Re: Disable AO for a CPG
Posted: Thu Oct 16, 2014 12:19 pm
by Darking
I would suggest you create a new SSD CPG and move the volumes to that.
Regards
Christian
Re: Disable AO for a CPG
Posted: Thu Oct 16, 2014 1:59 pm
by Cleanur
Assuming you want to continue using AO for some volumes, If you;'re going to pin volumes to an SSD tier. As well as creating a new CPG outside the existing AO config, make sure those pinned volumes are fully provisioned.
AO's job is to fill as much of the SSD as possible, if your pinned SSD volumes are thin and AO is still running against the SSD tier, it will very likely eat up all the space causing your thin volumes to run out of space in that tier.
Re: Disable AO for a CPG
Posted: Fri Oct 17, 2014 5:19 am
by hdtvguy
Cleanur wrote:AO's job is to fill as much of the SSD as possible, if your pinned SSD volumes are thin and AO is still running against the SSD tier, it will very likely eat up all the space causing your thin volumes to run out of space in that tier.

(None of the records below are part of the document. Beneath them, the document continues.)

- cubic Rb3CrS4 (I-43m, #217): SevenNet-l3i5 (machine-learned potential) V/N 32 Å³/atom
- rhombohedral B3N2As (R32, #155), under biaxial strain of -0.75% in the (0001) plane: GFN1-xTB (tight binding) (remark: doubtful: it relaxed to a cell whose proportions differ from the given one's by over 8%) V/N 12 Å³/atom
- tetragonal Ca2ScCu4Ge3 (P-4m2, #115): MACE-MPA-0 (machine-learned potential) V/N 19 Å³/atom
- cubic K2MgPbI6 (Fm-3m, #225): HSE V/N 45 Å³/atom
- Gd2Cu2S5 (P42/m): GGA-PBEsol V/N 20 Å³/atom
- orthorhombic MgCd3S2Se2 (Fmm2, #42): GGA-PBEsol V/N 26 Å³/atom
- 15R-ZnS (R3m): DFT-LDA V/N 19 Å³/atom; vs observed: volume = 19.85 Å³/atom (15-layer polytype, diffraction)
- Fe2BiSbO8 (Immm): GGA-PBEsol V/N 11 Å³/atom
- AgLi2LaBi2 (P-3m1): vdW-DF-C09 V/N 23 Å³/atom
- rhombohedral BeMg3S2Te2 (R3m, #160): SG4 V/N 25 Å³/atom
- orthorhombic La3NbO7 (Cmcm, #63), +1.6% strain applied along the [010] axis: MACE-MPA-0 (machine-learned potential) V/N 15 Å³/atom; vs observed: unstrained La3NbO7 (Cmcm): volume = 15.01 Å³/atom (diffraction)
- cubic LuCr4Cu3O12 (Im-3, #204): SevenNet-0 (machine-learned potential) V/N 10 Å³/atom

Calculated properties

r2SCAN run on Ga3AlN3P in R3m finished: E_f = -0.60 eV/atom
r2SCAN run on Li2InGaSe2Te2 in C2 finished: calculated smallest direct gap = 2.155 eV
PBE0 run on SnPtS4 in P-4m2 (remark: doubtful: it includes the strain energy of another functional's geometry) finished: energy difference ΔE with respect to the Imma ordered configuration = -12.38 meV/atom
MS-PBEl run on fcc Pt finished: average DOS within approximately ±0.2 eV of the Fermi level = 1.694 states/eV per atom, ⟨vF⟩ = 4.549 10⁵ m/s
HSE06 run on TiSnPtS6 in P3m1, on the lattice of NbSnPtS6 finished: calculated smallest direct gap = 1.344 eV
rVV10 run on CS2 in Pnma finished: lowest ω_opt(Γ) (< 0 if imaginary) = 25.16 cm^-1
PBEsol run on thortveitite-type Sc2Ge2O7, at 3 GPa finished: atomic volume = 12.2 A^3/atom
PBEsol run on TlLiZnS2 in I-4m2 finished: average electron effective mass = 0.28 m_0
MS2 run on TiPd2O6 in P-31m (remark: doubtful) finished: hole conductivity effective mass (directional harmonic mean) = 1.206 m_0
HSE06 run on Zr4Mo2C3 in P3m1, on the lattice of Ta4Mo2C3 finished: average DOS within approximately ±0.2 eV of the Fermi level = 0.797 states/eV per atom
OFR2 run on MgYNO in Pca21 finished: atomic volume = 12.7 A^3/atom
PBEsol run on Gd2CN2O2 in P-3m1, -0.75% biaxial strain in the (0001) plane finished: a = 3.725 Å, lattice parameter c = 8.210 Å, density = 6.506 g/cm3, avg. NN distance rNN = 1.809 Å, minimum distance from C to its nearest neighbors = 1.233 Å, largest C–ligand distance in the first coordination shell = 1.233 Å; vs experiment: unstrained Gd2CN2O2 (P-3m1): a = 3.781 Å (powder X-ray diffraction)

HSE predicts that spinel GeCu2O4 (I41/amd) (remark: not the ground state) has a calculated maximum gap around the Fermi energy of 2.965 eV, a calculated HOMO-LUMO energy gap ΔEHL of 2.965 eV and a max. atomic spin moment ms of 0.761 Bohr magnetons. When it is measured, the ordered moment is 0.89 μB (for Cu, 2 K, neutron powder diffraction).
CAM-B3LYP predicts that Cu₁₀In₅B₅Se₁₈Br₂ (P1) (large pair separation) has a calculated maximum gap around the Fermi energy of 3.721 eV and a calculated HOMO-LUMO energy gap ΔEHL of 3.721 eV.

Computed values

compound & symmetry & functional & remark & enthalpy of mixing ΔH$_{mix}$ from the F-43m end members MnRhCoSi and MnRhIrSi [meV atom⁻¹] \\
\hline
Ir$_3$CoRh$_4$Mn$_4$Si$_4$ & No. 215 & r²SCAN+rVV10 & doubtful: it includes the strain energy of another functional's geometry & -0.856 \\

DFT results

Compound & Theory & Volume [Å^3/atom] & experiment \\
\hline
wurtzite aluminum nitride & GGA-PBEsol & 10.5 & volume = 10.43 Å³/atom (diffraction) \\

Actually that is not what HP has told me over and over again, and was confirmed at fairly high level of the product team. AO's code is designed such that it wants to always push data down and that the settings in AO (Performance, Balanced, Cost) only throttle how aggressively AO pushes data down. It will move data up when it meets the criteria, but the way it is coded is designed for the legacy service provider model. We have been urging them to change AO to better utilize higher tiers. Our top 2 tiers are more then 50% empty, yet are NL drives get crushed with IO because AO does not take advantage of empty higher tiers unless the data meets the criteria even if it causes the lower tier to suffer in performance.
Re: Disable AO for a CPG
Posted: Fri Oct 17, 2014 6:28 am
by Cleanur
Thanks, but the point wasn't to get into a debate around AO's movement algorithms or suitability for your particular environment. If your data meets the criteria set by the algorithm, then AO will quite happily fill the SSD tier to 100%. I was simply trying to ensure the questioner understood what can potentially happen if they have both pinned thin volumes and AO operating on the same disks. In this case I think ensuring the solution is implemented correctly takes precedence over your particular gripe.